**What the task requires**. Report, as a single number, how many lines of the records contain the word "level".

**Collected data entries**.
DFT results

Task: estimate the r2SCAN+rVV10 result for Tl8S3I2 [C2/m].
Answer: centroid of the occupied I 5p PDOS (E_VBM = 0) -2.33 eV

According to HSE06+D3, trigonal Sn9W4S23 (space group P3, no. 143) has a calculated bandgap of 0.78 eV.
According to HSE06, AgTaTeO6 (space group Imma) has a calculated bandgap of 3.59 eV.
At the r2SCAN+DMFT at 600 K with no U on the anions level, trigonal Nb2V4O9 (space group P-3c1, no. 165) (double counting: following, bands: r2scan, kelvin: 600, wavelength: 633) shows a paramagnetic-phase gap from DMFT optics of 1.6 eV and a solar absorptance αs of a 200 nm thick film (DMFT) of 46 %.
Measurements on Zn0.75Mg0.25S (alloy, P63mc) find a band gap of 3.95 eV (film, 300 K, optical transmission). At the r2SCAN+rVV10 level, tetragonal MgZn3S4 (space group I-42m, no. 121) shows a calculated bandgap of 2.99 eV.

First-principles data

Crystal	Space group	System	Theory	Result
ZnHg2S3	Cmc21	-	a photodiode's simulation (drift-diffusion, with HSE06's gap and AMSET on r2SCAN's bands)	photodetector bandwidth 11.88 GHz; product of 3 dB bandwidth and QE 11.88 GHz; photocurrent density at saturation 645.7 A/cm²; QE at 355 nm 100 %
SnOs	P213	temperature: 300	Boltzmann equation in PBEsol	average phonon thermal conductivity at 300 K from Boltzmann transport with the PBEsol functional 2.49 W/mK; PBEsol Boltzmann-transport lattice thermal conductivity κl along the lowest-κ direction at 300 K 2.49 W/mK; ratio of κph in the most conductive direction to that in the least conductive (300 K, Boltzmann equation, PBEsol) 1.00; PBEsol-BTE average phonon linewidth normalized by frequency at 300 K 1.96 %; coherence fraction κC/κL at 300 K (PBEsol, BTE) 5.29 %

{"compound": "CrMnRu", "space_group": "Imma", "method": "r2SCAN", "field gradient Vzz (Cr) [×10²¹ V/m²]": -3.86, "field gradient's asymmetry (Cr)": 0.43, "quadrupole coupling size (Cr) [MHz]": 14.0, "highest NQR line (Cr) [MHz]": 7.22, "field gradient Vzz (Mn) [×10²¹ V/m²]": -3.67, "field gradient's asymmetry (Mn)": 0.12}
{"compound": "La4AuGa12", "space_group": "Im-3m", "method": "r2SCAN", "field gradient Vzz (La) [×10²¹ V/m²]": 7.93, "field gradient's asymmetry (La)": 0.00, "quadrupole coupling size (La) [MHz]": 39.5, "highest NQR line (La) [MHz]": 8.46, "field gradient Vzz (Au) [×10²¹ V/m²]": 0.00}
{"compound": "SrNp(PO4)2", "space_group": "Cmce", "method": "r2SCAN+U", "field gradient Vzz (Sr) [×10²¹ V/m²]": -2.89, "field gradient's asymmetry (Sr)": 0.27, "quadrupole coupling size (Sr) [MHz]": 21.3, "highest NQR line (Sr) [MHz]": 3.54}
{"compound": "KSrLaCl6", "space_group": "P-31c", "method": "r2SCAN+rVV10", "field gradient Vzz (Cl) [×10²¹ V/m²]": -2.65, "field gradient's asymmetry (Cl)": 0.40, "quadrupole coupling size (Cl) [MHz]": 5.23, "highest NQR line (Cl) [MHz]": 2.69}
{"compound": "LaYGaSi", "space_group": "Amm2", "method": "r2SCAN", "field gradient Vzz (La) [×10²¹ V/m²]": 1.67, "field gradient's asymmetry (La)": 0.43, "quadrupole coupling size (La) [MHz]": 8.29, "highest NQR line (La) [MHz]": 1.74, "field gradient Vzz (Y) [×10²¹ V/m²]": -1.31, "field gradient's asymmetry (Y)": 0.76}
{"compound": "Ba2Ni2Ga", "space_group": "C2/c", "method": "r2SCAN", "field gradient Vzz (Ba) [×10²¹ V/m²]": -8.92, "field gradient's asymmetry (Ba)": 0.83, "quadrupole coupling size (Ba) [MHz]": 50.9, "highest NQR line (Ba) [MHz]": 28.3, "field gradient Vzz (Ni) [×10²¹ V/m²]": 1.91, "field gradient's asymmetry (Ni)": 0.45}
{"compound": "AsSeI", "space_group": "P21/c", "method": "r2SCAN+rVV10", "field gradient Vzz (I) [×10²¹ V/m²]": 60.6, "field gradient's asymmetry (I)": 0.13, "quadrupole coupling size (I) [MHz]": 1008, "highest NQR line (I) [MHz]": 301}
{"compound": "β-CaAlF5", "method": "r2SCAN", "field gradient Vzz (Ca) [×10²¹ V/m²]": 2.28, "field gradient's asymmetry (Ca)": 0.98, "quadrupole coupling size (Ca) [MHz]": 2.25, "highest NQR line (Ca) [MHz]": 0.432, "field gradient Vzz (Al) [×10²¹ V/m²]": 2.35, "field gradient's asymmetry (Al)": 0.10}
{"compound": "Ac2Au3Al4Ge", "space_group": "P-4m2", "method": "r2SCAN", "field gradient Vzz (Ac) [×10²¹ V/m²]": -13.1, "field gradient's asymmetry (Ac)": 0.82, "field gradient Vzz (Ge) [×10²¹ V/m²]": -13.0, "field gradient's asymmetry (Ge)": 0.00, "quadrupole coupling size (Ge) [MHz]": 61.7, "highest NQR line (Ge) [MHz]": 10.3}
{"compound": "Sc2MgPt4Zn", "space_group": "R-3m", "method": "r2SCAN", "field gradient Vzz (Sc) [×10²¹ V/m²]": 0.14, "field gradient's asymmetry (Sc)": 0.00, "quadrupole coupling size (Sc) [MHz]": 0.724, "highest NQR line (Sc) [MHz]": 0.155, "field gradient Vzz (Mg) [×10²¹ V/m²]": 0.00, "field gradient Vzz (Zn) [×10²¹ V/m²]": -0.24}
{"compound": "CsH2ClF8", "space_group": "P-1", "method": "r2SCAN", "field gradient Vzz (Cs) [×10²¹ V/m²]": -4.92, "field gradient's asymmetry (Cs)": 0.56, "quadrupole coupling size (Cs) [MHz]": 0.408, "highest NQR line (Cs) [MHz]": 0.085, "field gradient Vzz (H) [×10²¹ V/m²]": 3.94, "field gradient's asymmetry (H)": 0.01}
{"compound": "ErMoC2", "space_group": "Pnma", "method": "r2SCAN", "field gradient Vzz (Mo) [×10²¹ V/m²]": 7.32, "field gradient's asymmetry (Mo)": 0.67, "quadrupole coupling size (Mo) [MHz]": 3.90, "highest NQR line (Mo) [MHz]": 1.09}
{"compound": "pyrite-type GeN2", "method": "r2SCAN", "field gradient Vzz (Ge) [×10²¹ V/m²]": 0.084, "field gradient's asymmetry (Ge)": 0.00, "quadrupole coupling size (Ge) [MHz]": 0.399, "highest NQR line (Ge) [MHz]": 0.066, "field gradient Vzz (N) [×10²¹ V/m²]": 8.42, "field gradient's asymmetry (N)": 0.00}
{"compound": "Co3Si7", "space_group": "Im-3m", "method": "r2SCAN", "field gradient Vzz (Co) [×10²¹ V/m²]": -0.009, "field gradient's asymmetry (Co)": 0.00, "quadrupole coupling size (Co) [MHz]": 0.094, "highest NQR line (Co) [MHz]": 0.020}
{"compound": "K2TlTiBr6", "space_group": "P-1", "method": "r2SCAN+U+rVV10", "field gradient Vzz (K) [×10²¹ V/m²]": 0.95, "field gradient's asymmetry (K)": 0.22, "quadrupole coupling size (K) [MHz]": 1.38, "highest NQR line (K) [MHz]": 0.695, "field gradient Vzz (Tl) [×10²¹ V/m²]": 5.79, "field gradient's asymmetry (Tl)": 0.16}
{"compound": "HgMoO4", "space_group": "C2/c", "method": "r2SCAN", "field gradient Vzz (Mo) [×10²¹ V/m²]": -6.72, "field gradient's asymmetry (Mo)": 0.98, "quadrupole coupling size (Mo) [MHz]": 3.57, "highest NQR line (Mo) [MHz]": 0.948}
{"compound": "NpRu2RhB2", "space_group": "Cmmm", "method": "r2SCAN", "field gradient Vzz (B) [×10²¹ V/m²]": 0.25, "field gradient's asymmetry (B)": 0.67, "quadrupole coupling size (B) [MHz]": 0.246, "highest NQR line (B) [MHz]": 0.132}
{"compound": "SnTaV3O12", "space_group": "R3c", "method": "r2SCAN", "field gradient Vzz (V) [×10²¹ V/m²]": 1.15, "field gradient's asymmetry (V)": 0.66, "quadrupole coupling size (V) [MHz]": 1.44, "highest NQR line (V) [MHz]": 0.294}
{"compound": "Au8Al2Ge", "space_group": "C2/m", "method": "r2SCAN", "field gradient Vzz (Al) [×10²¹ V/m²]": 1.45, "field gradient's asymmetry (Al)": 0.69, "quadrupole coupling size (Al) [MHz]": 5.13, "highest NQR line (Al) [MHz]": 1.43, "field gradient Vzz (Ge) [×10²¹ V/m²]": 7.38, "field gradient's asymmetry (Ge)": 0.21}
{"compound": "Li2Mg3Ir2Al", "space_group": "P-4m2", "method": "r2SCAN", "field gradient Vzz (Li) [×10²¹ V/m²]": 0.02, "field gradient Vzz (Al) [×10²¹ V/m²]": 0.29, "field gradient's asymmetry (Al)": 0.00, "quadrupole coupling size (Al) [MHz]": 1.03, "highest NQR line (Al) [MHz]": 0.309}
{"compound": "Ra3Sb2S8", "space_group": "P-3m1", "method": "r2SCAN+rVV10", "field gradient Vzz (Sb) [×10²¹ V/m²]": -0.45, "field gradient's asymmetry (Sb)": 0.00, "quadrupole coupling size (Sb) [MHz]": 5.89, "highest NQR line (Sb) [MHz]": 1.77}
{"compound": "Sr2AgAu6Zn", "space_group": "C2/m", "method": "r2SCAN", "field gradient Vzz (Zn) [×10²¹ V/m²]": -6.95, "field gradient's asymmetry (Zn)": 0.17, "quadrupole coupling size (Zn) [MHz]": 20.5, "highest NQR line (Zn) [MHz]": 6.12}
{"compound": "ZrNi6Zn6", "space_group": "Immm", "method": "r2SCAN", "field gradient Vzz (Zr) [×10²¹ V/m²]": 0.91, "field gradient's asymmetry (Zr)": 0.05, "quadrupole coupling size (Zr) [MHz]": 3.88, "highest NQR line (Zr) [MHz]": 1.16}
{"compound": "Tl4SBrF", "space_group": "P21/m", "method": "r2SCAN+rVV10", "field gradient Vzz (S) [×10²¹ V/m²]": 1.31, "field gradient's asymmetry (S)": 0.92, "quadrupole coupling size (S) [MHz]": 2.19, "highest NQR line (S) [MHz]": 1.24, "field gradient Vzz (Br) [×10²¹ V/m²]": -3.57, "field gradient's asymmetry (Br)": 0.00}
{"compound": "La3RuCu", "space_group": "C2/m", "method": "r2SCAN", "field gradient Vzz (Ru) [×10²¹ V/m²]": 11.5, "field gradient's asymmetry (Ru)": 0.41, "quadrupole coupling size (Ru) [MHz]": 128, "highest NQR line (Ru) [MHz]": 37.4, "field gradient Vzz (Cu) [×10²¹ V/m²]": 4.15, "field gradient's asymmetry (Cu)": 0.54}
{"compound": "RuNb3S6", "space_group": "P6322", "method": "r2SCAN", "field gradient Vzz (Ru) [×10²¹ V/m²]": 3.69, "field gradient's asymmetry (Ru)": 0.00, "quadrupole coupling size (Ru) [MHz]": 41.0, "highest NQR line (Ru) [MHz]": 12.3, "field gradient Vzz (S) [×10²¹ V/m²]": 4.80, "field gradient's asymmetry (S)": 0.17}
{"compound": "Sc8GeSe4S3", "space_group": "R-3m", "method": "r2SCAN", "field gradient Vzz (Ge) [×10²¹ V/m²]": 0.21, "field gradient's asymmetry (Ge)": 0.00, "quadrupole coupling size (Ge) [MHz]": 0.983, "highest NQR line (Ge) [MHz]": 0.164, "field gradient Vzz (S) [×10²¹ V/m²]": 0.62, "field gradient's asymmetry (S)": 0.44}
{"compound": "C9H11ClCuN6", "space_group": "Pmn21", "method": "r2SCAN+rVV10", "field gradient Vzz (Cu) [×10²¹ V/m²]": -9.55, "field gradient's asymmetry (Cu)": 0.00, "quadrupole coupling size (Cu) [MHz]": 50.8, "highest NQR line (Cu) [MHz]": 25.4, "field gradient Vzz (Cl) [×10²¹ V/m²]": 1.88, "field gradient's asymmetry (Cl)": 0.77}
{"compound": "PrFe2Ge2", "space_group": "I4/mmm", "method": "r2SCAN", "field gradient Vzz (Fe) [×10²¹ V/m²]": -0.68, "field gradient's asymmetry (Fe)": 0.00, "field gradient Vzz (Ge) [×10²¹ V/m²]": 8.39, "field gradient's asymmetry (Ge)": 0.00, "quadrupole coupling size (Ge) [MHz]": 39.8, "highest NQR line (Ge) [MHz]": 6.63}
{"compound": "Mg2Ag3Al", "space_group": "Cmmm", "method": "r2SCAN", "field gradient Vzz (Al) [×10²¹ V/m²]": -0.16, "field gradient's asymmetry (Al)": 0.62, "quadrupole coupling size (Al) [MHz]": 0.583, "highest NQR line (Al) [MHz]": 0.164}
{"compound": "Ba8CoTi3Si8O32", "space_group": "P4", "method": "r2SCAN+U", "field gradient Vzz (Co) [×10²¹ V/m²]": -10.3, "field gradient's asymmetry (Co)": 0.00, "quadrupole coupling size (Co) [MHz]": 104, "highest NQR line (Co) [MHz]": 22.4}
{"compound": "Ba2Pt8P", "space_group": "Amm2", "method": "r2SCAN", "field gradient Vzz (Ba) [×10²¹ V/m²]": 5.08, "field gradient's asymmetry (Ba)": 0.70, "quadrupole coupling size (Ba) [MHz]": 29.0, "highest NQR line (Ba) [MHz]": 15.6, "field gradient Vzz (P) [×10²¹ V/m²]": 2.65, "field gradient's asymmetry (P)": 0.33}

**Finished exercise**. 2